What you are asked to do:
Please answer these from the review of "Fruitvale Station" below, in a few words each:
(a) What footage does the film begin with?
(b) Who plays Grant's mom, Wanda?
(c) What kind of animal does Oscar befriend?

Publication date: Publication Date Nov. 30, 1999
Review by Peter Canavese
Released: (2013)

Bay Area audiences may feel they need no introduction to Oscar Grant III when it comes to "Fruitvale Station," a based-on-a-true-story film about the young local's last hours on Earth. But Bay Area-bred writer-director Ryan Coogler feels it's precisely the point that we all do need to get to know the man -- as more than a victim frozen in time.
 

 
The film begins with the infamous cellphone video of Grant's ignominious end in the titular BART station, pointing up that this is what we have seen and mostly know of Grant. What follows, in docudramatic form, strives to round out our knowledge of this ordinary 22-year-old American male, to return this symbol to his humanity as a son, a grandson, a boyfriend, a father. "Fruitvale Station" tallies the toll of what was lost on New Year's Day 2009.
 

 
Star-in-the-making Michael B. Jordan ("The Wire," "Friday Night Lights") ably walks a mile in Grant's shoes, conspiring with Coogler to show many facets of their subject. With 4-year-old daughter Tatiana (Ariana Neal), girlfriend Sophina (Melonie Diaz), and assorted family elders, Oscar radiates love and charm, but in unguarded moments, he reveals his anxiety about making ends meet without getting caught in a parole violation and reliving his nightmare of prison-bound separation from loved ones.
 

 
In a flashback to San Quentin (on New Year's Eve day of 2007), Coogler, Jordan and Octavia Spencer (splendid as Grant's mom, Wanda) establish emotional stakes. In what seems at the time, ironically, to be the worst-case scenario, Oscar flashes a volatile temper (which he hasn't entirely conquered in the present) as well as little-boy-lost remorse toward a mother achingly forcing herself to "tough love" her son.
 

 
Here and in the stomach-churning climax, "Fruitvale Station" functions on a gut level. More often, though, it is deliberately mundane. Oscar helps a market customer to prepare for a Southern fish fry. Oscar buys a birthday card for his mother, and looks forward to a dinner of Grandma Bonnie's gumbo. Oscar parries and thrusts in the bedroom, as he and Sophina fret together and make love together.
 

 
Coogler isn't after much more than what naturally comes with his approach: a memorial in dramatic prose, an occasion for cathartic outrage and empathetic grief. And the film only notably stumbles when Coogler strains for clumsy symbolism (Oscar befriends a doomed stray dog -- hoo boy) and intimations of fate (look how close Oscar came to making it after all!). Social-justice issues are inherent in Grant's story, but "Fruitvale Station," for better and worse, prefers pure emotional appeal.

Data:
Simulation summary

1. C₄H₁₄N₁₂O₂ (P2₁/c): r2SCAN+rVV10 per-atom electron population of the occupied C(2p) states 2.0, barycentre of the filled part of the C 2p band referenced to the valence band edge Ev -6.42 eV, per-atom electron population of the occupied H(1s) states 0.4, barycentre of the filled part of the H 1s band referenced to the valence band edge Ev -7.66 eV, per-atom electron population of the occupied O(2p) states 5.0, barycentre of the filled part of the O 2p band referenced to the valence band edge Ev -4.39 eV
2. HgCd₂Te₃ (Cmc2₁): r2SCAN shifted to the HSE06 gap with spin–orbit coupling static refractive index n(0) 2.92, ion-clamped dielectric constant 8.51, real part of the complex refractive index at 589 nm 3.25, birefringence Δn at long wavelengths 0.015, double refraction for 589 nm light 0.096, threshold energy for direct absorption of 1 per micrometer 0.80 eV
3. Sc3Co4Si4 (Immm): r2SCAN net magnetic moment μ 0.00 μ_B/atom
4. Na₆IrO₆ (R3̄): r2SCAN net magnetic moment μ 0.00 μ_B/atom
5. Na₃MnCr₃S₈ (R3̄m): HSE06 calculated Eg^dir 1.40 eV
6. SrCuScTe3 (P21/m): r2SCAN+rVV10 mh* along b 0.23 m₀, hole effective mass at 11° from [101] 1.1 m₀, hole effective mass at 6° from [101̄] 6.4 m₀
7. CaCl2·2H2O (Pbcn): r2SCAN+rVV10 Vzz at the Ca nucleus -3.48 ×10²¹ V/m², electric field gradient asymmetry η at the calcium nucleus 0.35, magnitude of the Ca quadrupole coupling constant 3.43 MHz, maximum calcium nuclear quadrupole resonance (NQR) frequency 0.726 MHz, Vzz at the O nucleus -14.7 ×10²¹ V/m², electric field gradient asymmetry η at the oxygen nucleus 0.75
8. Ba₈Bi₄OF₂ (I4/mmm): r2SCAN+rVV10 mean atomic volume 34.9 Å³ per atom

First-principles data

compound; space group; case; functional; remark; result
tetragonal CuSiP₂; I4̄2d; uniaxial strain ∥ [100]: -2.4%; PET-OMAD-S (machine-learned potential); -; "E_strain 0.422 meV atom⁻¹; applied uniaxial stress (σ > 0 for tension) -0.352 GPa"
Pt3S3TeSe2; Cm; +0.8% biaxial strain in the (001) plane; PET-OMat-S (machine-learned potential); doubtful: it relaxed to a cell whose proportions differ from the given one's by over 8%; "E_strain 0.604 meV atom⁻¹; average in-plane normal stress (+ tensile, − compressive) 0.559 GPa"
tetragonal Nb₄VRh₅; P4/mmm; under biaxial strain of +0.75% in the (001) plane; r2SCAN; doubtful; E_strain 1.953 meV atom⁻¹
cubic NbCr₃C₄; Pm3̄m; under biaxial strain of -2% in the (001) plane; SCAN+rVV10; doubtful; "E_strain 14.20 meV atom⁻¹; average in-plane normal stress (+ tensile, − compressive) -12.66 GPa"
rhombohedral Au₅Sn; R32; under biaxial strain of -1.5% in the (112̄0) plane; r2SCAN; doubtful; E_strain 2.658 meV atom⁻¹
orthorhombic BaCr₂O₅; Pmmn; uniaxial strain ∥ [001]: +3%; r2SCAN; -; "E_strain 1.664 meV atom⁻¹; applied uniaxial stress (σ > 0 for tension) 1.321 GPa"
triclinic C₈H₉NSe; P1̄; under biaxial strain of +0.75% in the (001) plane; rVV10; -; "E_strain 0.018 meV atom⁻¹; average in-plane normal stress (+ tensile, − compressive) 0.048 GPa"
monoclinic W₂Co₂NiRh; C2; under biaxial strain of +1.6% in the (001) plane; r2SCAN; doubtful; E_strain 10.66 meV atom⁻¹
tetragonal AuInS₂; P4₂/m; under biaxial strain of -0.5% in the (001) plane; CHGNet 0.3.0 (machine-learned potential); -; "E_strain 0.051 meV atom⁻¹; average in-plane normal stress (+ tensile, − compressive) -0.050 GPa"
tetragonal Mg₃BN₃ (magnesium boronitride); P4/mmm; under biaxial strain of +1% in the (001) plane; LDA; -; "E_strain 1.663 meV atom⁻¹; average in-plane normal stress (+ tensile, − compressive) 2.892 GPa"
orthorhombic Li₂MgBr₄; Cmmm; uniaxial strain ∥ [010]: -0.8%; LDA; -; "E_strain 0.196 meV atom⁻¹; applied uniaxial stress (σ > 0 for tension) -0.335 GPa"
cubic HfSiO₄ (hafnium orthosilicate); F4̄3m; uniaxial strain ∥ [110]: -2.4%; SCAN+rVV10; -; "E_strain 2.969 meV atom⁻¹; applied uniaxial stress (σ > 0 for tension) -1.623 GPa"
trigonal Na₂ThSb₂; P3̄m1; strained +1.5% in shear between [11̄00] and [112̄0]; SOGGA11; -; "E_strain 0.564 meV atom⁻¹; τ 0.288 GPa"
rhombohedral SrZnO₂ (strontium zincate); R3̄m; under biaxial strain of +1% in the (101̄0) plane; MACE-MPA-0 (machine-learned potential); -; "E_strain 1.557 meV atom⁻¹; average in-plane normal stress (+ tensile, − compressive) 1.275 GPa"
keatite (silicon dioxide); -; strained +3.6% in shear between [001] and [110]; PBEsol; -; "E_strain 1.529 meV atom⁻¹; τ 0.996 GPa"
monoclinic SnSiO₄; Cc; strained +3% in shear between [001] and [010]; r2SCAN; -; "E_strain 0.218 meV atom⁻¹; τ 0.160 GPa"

...

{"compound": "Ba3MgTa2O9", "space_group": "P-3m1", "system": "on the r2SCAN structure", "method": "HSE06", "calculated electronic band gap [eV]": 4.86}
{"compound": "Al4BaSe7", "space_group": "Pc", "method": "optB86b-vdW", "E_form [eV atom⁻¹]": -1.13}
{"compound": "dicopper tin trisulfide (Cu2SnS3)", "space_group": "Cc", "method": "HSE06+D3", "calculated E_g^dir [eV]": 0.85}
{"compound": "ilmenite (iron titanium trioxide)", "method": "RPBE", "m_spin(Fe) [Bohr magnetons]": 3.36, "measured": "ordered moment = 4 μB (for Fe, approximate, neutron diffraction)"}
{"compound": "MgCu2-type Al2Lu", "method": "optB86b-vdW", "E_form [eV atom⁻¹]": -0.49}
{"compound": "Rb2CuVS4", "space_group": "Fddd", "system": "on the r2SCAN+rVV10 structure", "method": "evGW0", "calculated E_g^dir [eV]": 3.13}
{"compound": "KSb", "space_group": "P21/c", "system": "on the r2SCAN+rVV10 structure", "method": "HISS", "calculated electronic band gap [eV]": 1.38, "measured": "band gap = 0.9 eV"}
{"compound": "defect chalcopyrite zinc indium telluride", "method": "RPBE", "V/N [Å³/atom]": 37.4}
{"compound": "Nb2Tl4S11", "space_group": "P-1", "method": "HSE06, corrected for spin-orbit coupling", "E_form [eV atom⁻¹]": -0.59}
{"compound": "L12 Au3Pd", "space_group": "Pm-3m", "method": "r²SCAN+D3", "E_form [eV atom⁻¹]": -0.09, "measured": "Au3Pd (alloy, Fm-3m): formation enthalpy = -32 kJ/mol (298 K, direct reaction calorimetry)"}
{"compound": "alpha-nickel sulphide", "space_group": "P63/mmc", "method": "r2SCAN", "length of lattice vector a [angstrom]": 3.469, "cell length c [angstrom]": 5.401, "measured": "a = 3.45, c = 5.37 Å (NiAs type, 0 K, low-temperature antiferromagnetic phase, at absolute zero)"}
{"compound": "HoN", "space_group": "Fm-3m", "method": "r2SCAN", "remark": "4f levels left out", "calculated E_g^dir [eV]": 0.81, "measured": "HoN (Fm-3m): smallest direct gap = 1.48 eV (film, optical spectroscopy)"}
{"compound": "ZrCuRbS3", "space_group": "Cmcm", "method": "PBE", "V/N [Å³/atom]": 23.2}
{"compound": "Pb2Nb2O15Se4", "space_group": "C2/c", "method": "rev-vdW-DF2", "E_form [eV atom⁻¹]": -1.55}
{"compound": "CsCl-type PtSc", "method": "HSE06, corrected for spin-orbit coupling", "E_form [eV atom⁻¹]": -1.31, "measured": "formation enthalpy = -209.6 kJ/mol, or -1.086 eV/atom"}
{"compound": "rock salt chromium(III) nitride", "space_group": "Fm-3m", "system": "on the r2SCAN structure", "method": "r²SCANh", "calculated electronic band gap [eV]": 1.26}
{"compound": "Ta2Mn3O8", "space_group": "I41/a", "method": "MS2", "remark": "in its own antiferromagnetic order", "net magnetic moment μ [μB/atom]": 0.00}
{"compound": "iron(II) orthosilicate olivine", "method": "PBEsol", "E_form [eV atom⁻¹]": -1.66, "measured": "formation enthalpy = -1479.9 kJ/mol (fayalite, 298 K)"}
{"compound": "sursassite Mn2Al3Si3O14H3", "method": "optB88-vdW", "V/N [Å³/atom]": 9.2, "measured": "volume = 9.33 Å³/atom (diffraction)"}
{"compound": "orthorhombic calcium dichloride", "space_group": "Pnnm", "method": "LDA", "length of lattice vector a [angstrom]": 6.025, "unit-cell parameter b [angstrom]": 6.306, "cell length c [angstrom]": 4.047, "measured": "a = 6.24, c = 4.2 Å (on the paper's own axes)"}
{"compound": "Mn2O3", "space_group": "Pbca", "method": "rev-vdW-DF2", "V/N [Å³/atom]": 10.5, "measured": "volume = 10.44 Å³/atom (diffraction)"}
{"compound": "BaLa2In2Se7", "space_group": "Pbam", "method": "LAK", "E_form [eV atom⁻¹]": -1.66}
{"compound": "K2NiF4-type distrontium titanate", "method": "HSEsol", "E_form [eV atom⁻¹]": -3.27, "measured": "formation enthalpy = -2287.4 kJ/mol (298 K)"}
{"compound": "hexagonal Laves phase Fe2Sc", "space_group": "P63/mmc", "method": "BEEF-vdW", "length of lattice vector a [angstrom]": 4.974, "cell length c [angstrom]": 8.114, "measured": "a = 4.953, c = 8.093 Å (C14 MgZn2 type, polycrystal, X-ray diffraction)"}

Task result:
(a) The infamous cellphone video of Grant's end in the BART station
(b) Octavia Spencer
(c) A doomed stray dog